On 5/2/07, Joe Szilagyi szilagyi@gmail.com wrote:
I noticed today that the Internets civil war or whatever that is underway for this has spread to Wikipedia, to the point it's now on DRV:
http://en.wikipedia.org/wiki/Wikipedia:Deletion_review/Log/2007_May_2#09_9_1...
Zscout says here:
http://en.wikipedia.org/wiki/User_talk:Zscout370#HD_DVD_Key
"Regardless if it is popular or not, we cannot host the key on here and the Foundation has asked us to remove it on sight. User:Zscout370http://en.wikipedia.org/wiki/User:Zscout370 *(Return Fire)* 03:57, 2 May 2007 (UTC)"
Did the WMF take that official stance? Where, if I missed it? The specific number/value I don't believe can be even copyrighted in the United States.

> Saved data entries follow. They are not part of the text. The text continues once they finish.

ML-r2SCAN+U gives NaCr3(SO4)2(OH)6 (R-3m) an enthalpy of formation of -1.74 eV atom⁻¹.
an ML model of a learned potential gives glassy Si12Sb8Te5S75 a mass density (ρ) of 2.47 g/cc.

# Learned estimates of DFT results for possibly hypothetical materials (not first-principles results)

Q: What does ML-DFT (r2SCAN) give for IrPd$_{6}$Ge in P4/mmm, tetragonal?
A: The shear modulus G is 51 GPa.

Q: What does ML-r2SCAN+rVV10 give for amorphous H42Co16N23P19 at 2.007 g/cm³ (remark: a learned potential made the glass)?
A: The E is 81 GPa.

Q: What does ML-r2SCAN+rVV10 with HSE06 band edges give for Ru(0001) on ZnGa$_{2}$O$_{4}$(001)?
A: The n-type Schottky barrier is 1.16 eV.

Task: estimate the ML-r2SCAN+rVV10 result for C$_{9}$H$_{12}$Cl$_{2}$CuN$_{4}$ in I4$_{1}$22, tetragonal.
Answer: m$_{e}$* 21.5 m0

Task: estimate the ML-r2SCAN+rVV10 result for the hexagonal CdBr$_{2}$(0001) [4H polytype]/rhombohedral InSe(0001) interface (remark: this method failed a lab check).
Answer: interface separation energy 0.19 J m⁻²

Task: estimate the ML-DFT (r2SCAN) result for Ca3Nb on amorphous HfO2 (remark: a learned potential made the glass; this method failed a lab check).
Answer: effective work function 3.24 eV

Q: What does ML-DFT (r2SCAN) give for the (010) surface of CaAc2ZrO6 in P21/c?
A: The surface energy is 1.13 J m⁻².

Q: What does ML-r2SCAN+rVV10 give for Zn(0001) on NbO(110) (remark: this method failed a lab check)?
A: The work of interfacial separation per unit area is 2.33 J m⁻².

Task: estimate the ML-r2SCAN+rVV10 with HSE06 band edges result for Sn(100) on Si3N4(0001) (β-silicon nitride structure).
Answer: n-type Schottky barrier 3.84 eV

Task: estimate the ML-DFT (r2SCAN) result for ordered Sr$_{3.5}$Ca$_{0.5}$Hf$_{2}$CrO$_{11}$ in R$\bar{3}$, rhombohedral.
Answer: electronic contribution to the dielectric constant 6.04

Q: What does ML-r2SCAN+rVV10 with HSE06 band edges give for the monoclinic MoO$_{2}$(100)/rhombohedral AgScO$_{2}$(01$\bar{1}$2) interface (remark: this method failed a lab check)?
A: The n-type Schottky barrier is 1.34 eV.

Q: What does ML-r2SCAN with HSE06 band edges give for Te on S's site in Cu2Al2Te3S in C2 (in the growth that favours it most) (remark: further charges may be stable)?
A: The defect formation energy with E$_{F}$ halfway between the VBM and CBM is -0.06 eV.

# Output of a DFT surrogate for possibly hypothetical materials (not calculations)

Ca<sub>2</sub>Sc<sub>2</sub>Si<sub>4</sub>P<sub>2</sub>Au<sub>9</sub> (P-6) was studied in ML-DFT-r2SCAN, where its worst-axis ρ<sub>0λ</sub> equals 56 ×10⁻¹⁶ Ω m².
CaRu2CP (Cmcm) was studied in ML-DFT-r2SCAN, where its worst-axis ρ<sub>0λ</sub> equals 25.4 ×10⁻¹⁶ Ω m².
CoMnP (Pnma) was studied in ML-DFT-r2SCAN, where its worst-axis ρ<sub>0λ</sub> equals 44.6 ×10⁻¹⁶ Ω m².
Within ML-r2SCAN+rVV10, La<sub>4</sub>NiPdTe<sub>2</sub> (P2/m) is found to have a worst-axis ρ<sub>0λ</sub> of 35.1 ×10⁻¹⁶ Ω m².
Within ML-DFT-r2SCAN, Ti3V3Ga2 (Pmm2) is found to have a worst-axis ρ<sub>0λ</sub> of 29.4 ×10⁻¹⁶ Ω m².
Within ML-DFT-r2SCAN, NiPd2 (I4/mmm) is found to have a worst-axis ρ<sub>0λ</sub> of 9.0 ×10⁻¹⁶ Ω m².
La<sub>4</sub>MgN<sub>2</sub> (Cmcm) was studied in ML-DFT-r2SCAN, where its worst-axis ρ<sub>0λ</sub> equals 40.0 ×10⁻¹⁶ Ω m².
Within ML-DFT-r2SCAN, Sr<sub>2</sub>Mg<sub>3</sub>Ag<sub>13</sub>Sn<sub>4</sub> (P-1) is found to have a worst-axis ρ<sub>0λ</sub> of 27.9 ×10⁻¹⁶ Ω m².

ML-r2SCAN+rVV10 with HSE06 band edges predicts that CaF2 (111) covered by TiAl (110) (remark: this method failed a lab check) has an electron barrier of 2.5 eV.
ML-r2SCAN meta-GGA predicts that non-crystalline Y0.41Si0.31La0.28O1.03N0.42 (remark: a learned potential made the glass) has a predicted gap with tail states of 3.1 eV.
ML-r2SCAN meta-GGA predicts that the lanthanum iridium oxide La6IrO12 [R-3] (remark: without LO-TO splitting) has a highest zone-center phonon of 663 cm⁻¹.
an ML model of a dielectric-dependent hybrid + SOC predicts that La0.5Bi0.5GaO3/SrHfO3 on BaTiO3(001) (remark: this method failed a lab check) has a hole barrier from the first layer into the second of 1.1 eV.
Ca5 Ga2 O16 Ru2 Sn1 (P1) was studied in ML-r²SCAN, where its hole density-of-states effective mass equals 7.1 mₑ. Ca3 Pt1 Sb2 (Pnma) was studied in ML-r2SCAN+rVV10, where its hole density-of-states effective mass equals 1.09 mₑ. Within ML-r²SCAN, Ca1 Cs4 O12 Pu3 (Immm) is found to have a hole density-of-states effective mass of 3.47 mₑ. Cd3 H12 Ir2 (P1) was studied in ML-r²SCAN, where its hole density-of-states effective mass equals 2.54 mₑ. Within ML-r2SCAN+U, Co1 La1 O4 Sr1 (Cmcm) is found to have a hole density-of-states effective mass of 9.1 mₑ. Cd3 Cl13 Cs5 K2 (P2_1/c) was studied in ML-r2SCAN+rVV10, where its hole density-of-states effective mass equals 9.0 mₑ. Within ML-r²SCAN, O12 Pd1 Ra3 Sn2 W1 (Cmmm) is found to have a hole density-of-states effective mass of 5.4 mₑ. Within ML-r2SCAN+rVV10, Ag1 As1 Br5 Ca2 Y1 (R-3m) is found to have a hole density-of-states effective mass of 1.56 mₑ. H2 Mg1 Mn1 O10 P2 Ru1 (P-1) was studied in ML-r2SCAN+U, where its hole density-of-states effective mass equals 9.3 mₑ. F6 Mn1 Tl2 Zn1 (Fm-3m) was studied in ML-r2SCAN+U, where its hole density-of-states effective mass equals 5.3 mₑ. Li1 Pa1 Pd1 S3 (Cmcm) was studied in ML-r2SCAN+rVV10, where its hole density-of-states effective mass equals 3.70 mₑ. Within ML-r2SCAN+rVV10, C14H19NO5 (P1) is found to have a hole density-of-states effective mass of 10.5 mₑ. Within ML-r²SCAN, Ir1 P1 Te1 (P2_13) is found to have a hole density-of-states effective mass of 1.71 mₑ. Within ML-r²SCAN, Sm2ScS5 (Pnma) is found to have a hole density-of-states effective mass of 1.69 mₑ. Within ML-r²SCAN, Li3La2Ag6F24 (Pc) is found to have a hole density-of-states effective mass of 12.2 mₑ. Al1 Ca1 N7 O2 Si5 (P1) was studied in ML-r²SCAN, where its hole density-of-states effective mass equals 4.2 mₑ. Within ML-r²SCAN, SrAgSeF (P4/nmm) is found to have a hole density-of-states effective mass of 3.37 mₑ. Within ML-r2SCAN+rVV10, Ce1 Si1 Te4 Tl1 (P-1) is found to have a hole density-of-states effective mass of 12.9 mₑ. Within ML-r2SCAN+rVV10, Cl1 Cs2 O1 Rb1 (Cmcm) is found to have a hole density-of-states effective mass of 7.0 mₑ. Within ML-r²SCAN, Y4Zr4O5N4I6 (C2) is found to have a hole density-of-states effective mass of 2.39 mₑ. K2 Mn1 O11 U3 (R-3c) was studied in ML-r2SCAN+U, where its hole density-of-states effective mass equals 5.7 mₑ. Within ML-r2SCAN+rVV10, Al2 As4 Ba3 (Pnma) is found to have a hole density-of-states effective mass of 1.47 mₑ. Within ML-r²SCAN, Na12AgSb7F48 (P21/c) is found to have a hole density-of-states effective mass of 25.9 mₑ. Within ML-r2SCAN+rVV10, As2 Be1 Ge2 Si3 (P-4m2) is found to have a hole density-of-states effective mass of 0.71 mₑ. Within ML-r²SCAN, Ga4 O12 Sb2 Sr1 (C2/c) is found to have a hole density-of-states effective mass of 5.8 mₑ. Cl6 Nb1 V1 (P-31m) was studied in ML-r2SCAN+U+rVV10, where its hole density-of-states effective mass equals 8.5 mₑ. Bi2 Cr1 O6 Pt1 (P1) was studied in ML-r2SCAN+U, where its hole density-of-states effective mass equals 2.99 mₑ. Within ML-r2SCAN+rVV10, Br1 Cl3 H2 Y2 (P3m1) is found to have a hole density-of-states effective mass of 4.0 mₑ. Within ML-r2SCAN+U, Al1 F6 Pb1 Tl1 (P312) is found to have a hole density-of-states effective mass of 3.59 mₑ. N4 Ru1 Sr2 (P2_1/m) was studied in ML-r²SCAN, where its hole density-of-states effective mass equals 6.5 mₑ. Mn5CrO12 (C2/m) was studied in ML-r2SCAN+U+rVV10, where its hole density-of-states effective mass equals 5.0 mₑ. Ca1 Cr1 Hg3 O6 (R-3c) was studied in ML-r²SCAN, where its hole density-of-states effective mass equals 5.5 mₑ.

Keep in mind that the hex/number itself is now notable.
That is not true. I was in IRC when Zscout370 uttered it and immediately pointed out that it was the case.
Rather, there was an overwhelming consensus of folks in the IRC en: admins channel that excising that hex string was the right thing to do.
That is, allow no article by the name, no mention in obvious articles (HD-DVD, encryption, etc), no users by that name, no categories by that name, no links by that name, no base 10 variants of that name, etc. Believe me, the Digg activists tried any and all of those tactics.
And even though there is some quibbling at the DRV, the admins have pretty much been on the same page (no pun intended) on this issue. It's not a matter of notability, copyvio, or CSD. It's a matter of making sure Wikipedia content does not run afoul of the DMCA re: circumvention technology.
I'm glad that by and large, reason won out during the cyber-revolt and the community held its ground.